Ryanair Holdings plc v Office of Fair Trading
28 July 2011
The Competition Appeal Tribunal (CAT) gave judgment today in the case Ryanair Holdings plc v Office of Fair Trading.
Angus Coulter, a competition lawyer at Hogan Lovells commented:
"The CAT judgment today is an immediate win for the OFT. Subject to a Ryanair appeal, the OFT has been cleared to consider the Ryanair minority stake in Aer Lingus under the UK merger control rules.
"Essentially, the question about when the OFT should have stepped in has been answered - despite the OFT bending over backwards to avoid conflict with the EU and waiting four years to step in, the judgment confirms that they were right to wait. Ryanair argued that it needs more certainty than that - but this has fallen on deaf ears.
"The CAT found that the OFT was right to take a cautious approach to possible conflicts between EU and UK law.
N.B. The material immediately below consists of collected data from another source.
PBEsol ΔSCF on r2SCAN+rVV10 geometries gives a C atom (bonded to 3 H and N; one of 8 alike) of intact adsorbed Hf(NMe2)4 on Mo(110), with half a layer of O in threefold hollows (2×1) (coverage 0.89 per nm²) (remark: not checked against measurements; partly dissociated, with a bond stretched by over 18%; at best metastable, as a reacted form is lower; the hole is probably overscreened in this small cell; a charge-transfer final state, so the main line may lie higher) a work-function-corrected C 1s BE shift (adsorbate-free surface Φ added) relative to C bonded to 3 H and N in gas-phase TDMAHf of 0.32 eV.
r2SCAN ΔSCF on r2SCAN+rVV10 geometries gives a C atom (in C5HF6O2; bonded to O and 2 C; one of 2 alike) of reacted hexafluoroacetylacetone (enol) (split into C5HF6O2 (on Hf) and H (on O)) on hydroxylated m-HfO<sub>2</sub>(-111) slab with 2.3 singly coordinated and 2.3 bridge-bonded OH groups per nm² of surface (coverage 0.76 × 10¹⁴ cm⁻²) (remark: not checked against measurements; other products may be lower; less sure, as electrons probably drifted into a level that the hole pulls down) a C 1s BE shift from the C site in an isolated Hhfac molecule coordinated to O and 2 C (adjacent non-hydrogen atoms at 1.23, 1.43 and 1.54 Å) of -1.65 eV and a final-state (screening) part of the C 1s shift (relative to C bonded to O and 2 C in gaseous Hhfac, 1.23, 1.43 and 1.54 Å from its heavy neighbours) of -1.51 eV.
r2SCAN ΔSCF on r2SCAN+rVV10 geometries gives a C atom (in C2H6N; bonded to 3 H and N; one of 2 alike) of reacted Sn(NMe2)4 (split into C6H18N3Sn (on Ru) and C2H6N (on Ru)) on clean (0001) surface of ruthenium (coverage 0.99 × 10¹⁴ cm⁻²) (remark: not checked against measurements; other products may be lower) a vacuum-referenced C 1s binding-energy shift (using the adsorbate-free surface work function) relative to C bonded to 3 H and N in gaseous Sn(NMe2)4 of -0.70 eV, a C 1s initial-state CLS (vs. C bonded to 3 H and N in gas-phase TDMASn, adsorbate-free surface work function added) of 1.84 eV and a final-state (screening) part of the C 1s shift (relative to C bonded to 3 H and N in gaseous Sn(NMe2)4, after adding the adsorbate-free surface's work function) of -2.54 eV.
RPBE ΔSCF on r2SCAN+rVV10 geometries predicts that a C atom (in CF; bonded to F, and to 2 Si and 2 Co of the surface) of reacted CF2 (split into CF (on Co and Si) and F (on Si)) on clean Si-Co-Si trilayer-terminated CoSi<sub>2</sub>(111) (coverage 0.91 × 10¹⁴ cm⁻²) (remark: not checked against measurements; other products may be lower) has a work-function-corrected C 1s binding energy shift vs. C with 2 bonded F neighbours in CF<sub>2</sub> vapour (Φ of the adsorbate-free surface added) of -8.13 eV.
PBEsol ΔSCF on r2SCAN+rVV10 geometries predicts that a C atom (in CH3; bonded to 3 H, and to Si of the surface) of reacted AlMe3 (split into C2H6Al (on O) and CH3 (on Si)) on amorphous SiO2 with 4.1 OH per nm² (coverage 0.69 per nm²) (remark: not checked against measurements; one small patch, and a learned potential made the glass; the surface is metastable, as it has a lower form; other products may be lower) has a C 1s photoelectron binding-energy shift ΔE<sub>b</sub>, taking C bonded to 3 H and Al in gaseous (CH3)3Al as zero of 1.05 eV.
HSE06 ΔSCF on r2SCAN+rVV10 geometries gives a C atom (in C7H14HfN3; bonded to H, 2 C and Hf; one of 5 alike) of the adsorbed product of the step N-Hf(C5H5)(NMe2)2* + N2H4 → N-Hf(C5H5)(NMe2)(NHNH2)* + HNMe2 (earlier: HfCp(NMe2)3 binds at N-H and loses NMe2 as HNMe2) on β-Si<sub>3</sub>N<sub>4</sub> (0001) with surface densities of 6.0 nm⁻² for NH<sub>2</sub> and 6.0 nm⁻² for NH (coverage 0.67 × 10¹⁴ cm⁻²) (remark: not checked against measurements; the product may have lower forms) a C 1s core-level shift with respect to C bound to H, 2 C and Hf in gas-phase CpHf(NMe2)3 of -0.87 eV.
RPBE ΔSCF on r2SCAN+rVV10 geometries gives a C atom (in C10H28N5Ta; bonded to N, and to 3 Ir of the surface) of reacted Ta(NMe2)5 (split into C10H28N5Ta (on Ir and O) and 2 × H (on Ir)) on Ir(111), with a quarter layer of O in fcc hollows (2×2) (coverage 0.98 per nm²) (remark: not checked against measurements; other products may be lower) a C 1s BE shift (adsorbate-free surface WF added, ref. C bonded to 3 H and N in PDMAT gas) of -0.38 eV.
RPBE ΔSCF on r2SCAN+rVV10 geometries predicts that a C atom (bonded to H, 2 C and Hf) of intact adsorbed HfCp(NMe2)3 on clean RuAl(110) surface (coverage 1.00 × 10¹⁴ cm⁻²) (remark: not checked against measurements; partly dissociated, with a bond stretched by over 18%; at best metastable, as a reacted form is lower) has a core-level C 1s binding-energy shift (relative to C bonded to H, 2 C and Hf in gaseous HfCp(NMe2)3, after adding the adsorbate-free surface's work function) of -1.67 eV.
r2SCAN ΔSCF on r2SCAN+rVV10 geometries gives a C atom (in C2H5O; bonded to 2 H, O and C) of reacted MeCHO (turned into C2H5O (with H from the slab, on Si)) on Si0.5Ge0.5(100)-(2×1), with one H on each dimer atom (coverage 0.82 per nm²) (remark: not checked against measurements; one random arrangement of the alloy; other products may be lower) a core-level C 1s binding-energy shift (relative to C bonded to H, O and C in gaseous MeCHO) of -3.20 eV, an initial-state part of the C 1s shift (relative to C bonded to H, O and C in gaseous MeCHO) of -0.82 eV and a final-state (screening) part of the C 1s shift (relative to C bonded to H, O and C in gaseous MeCHO) of -2.38 eV.
RPBE ΔSCF on r2SCAN+rVV10 geometries gives a C atom (in C4H4S; bonded to H and C, and to 2 Rh of the surface) of reacted thiophene (rearranged) on clean (111) surface of rhodium (coverage 1.01 × 10¹⁴ cm⁻²) (remark: not checked against measurements; other products may be lower) a core-level C 1s binding-energy shift (relative to C bonded to H, C and S in gaseous thiophene, after adding the adsorbate-free surface's work function) of -2.09 eV.
r2SCAN ΔSCF on r2SCAN+rVV10 geometries gives a C atom (bonded to 3 H and N; one of 2 alike) of intact adsorbed SiMe3(NMe2) on amorphous Al<sub>2</sub>O<sub>3</sub> with 7.2 F atoms/nm² (coverage 0.90 × 10¹⁴ cm⁻²) (remark: not checked against measurements; one small patch, and a learned potential made the glass; the surface is metastable, as it has a lower form; a bond of the surface opens) a binding-energy offset of the C 1s XPS peak from that of C bonded to 3 H and one N in gas-phase N-(trimethylsilyl)dimethylamine of 0.92 eV, an initial-state term of the carbon 1s core-level shift (CLS), taking carbon bonded to 3 H and N in an isolated (CH₃)₃SiN(CH₃)₂ molecule as zero of 1.79 eV and a relaxation contribution to the C 1s XPS chemical shift (referenced to C with 3 H and one N as bonded neighbors in TMSDMA vapor) of -0.87 eV.
HSE06 ΔSCF on r2SCAN+rVV10 geometries predicts that a C atom (in CHO2; bonded to H and 2 O) of reacted HCOOH (split into CHO2 (on Mg) and H (on O)) on bare MgO(100) (coverage 0.71 per nm²) (remark: not checked against measurements; other products may be lower; less sure, as electrons probably drifted into a level that the hole pulls down) has a ΔBE(C 1s) vs. C bonded to H and 2 O in HCOOH(g) of -2.81 eV.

This was based both on the UK's general duty to give "sincere cooperation" to ensure that UK law is applied consistently with EU law, and the special merger control "one stop shop" principle which says that the UK cannot look at a merger being considered by Brussels.
"The CAT found that there was enough of a chance of such conflicts that the OFT could not even make an initial decision on the Ryanair stake until all possible EU appeals were finished.
"For example, the EU courts could have allowed Ryanair to buy the whole of Aer Lingus or ordered it to sell off some of its minority stake. This could have conflicted with either a UK investigation which ended either with an order for Ryanair to sell off some of its stake, or a clearance for it to keep that stake.
"There is potentially a large class of future cases which may be affected by the ruling. It is common practice for acquirers to build a stake in the open market before bidding for the whole of a target. Where the main bid is blocked by Brussels, the initial stake may fall to be inspected by the OFT. This ruling implies that the OFT cannot do so until any EU appeal is over.
"This may leave acquirers sitting on substantial stakes in competitors for many years before the OFT is able to start its own review and may itself encourage parties to make more tactical appeals to the EU courts."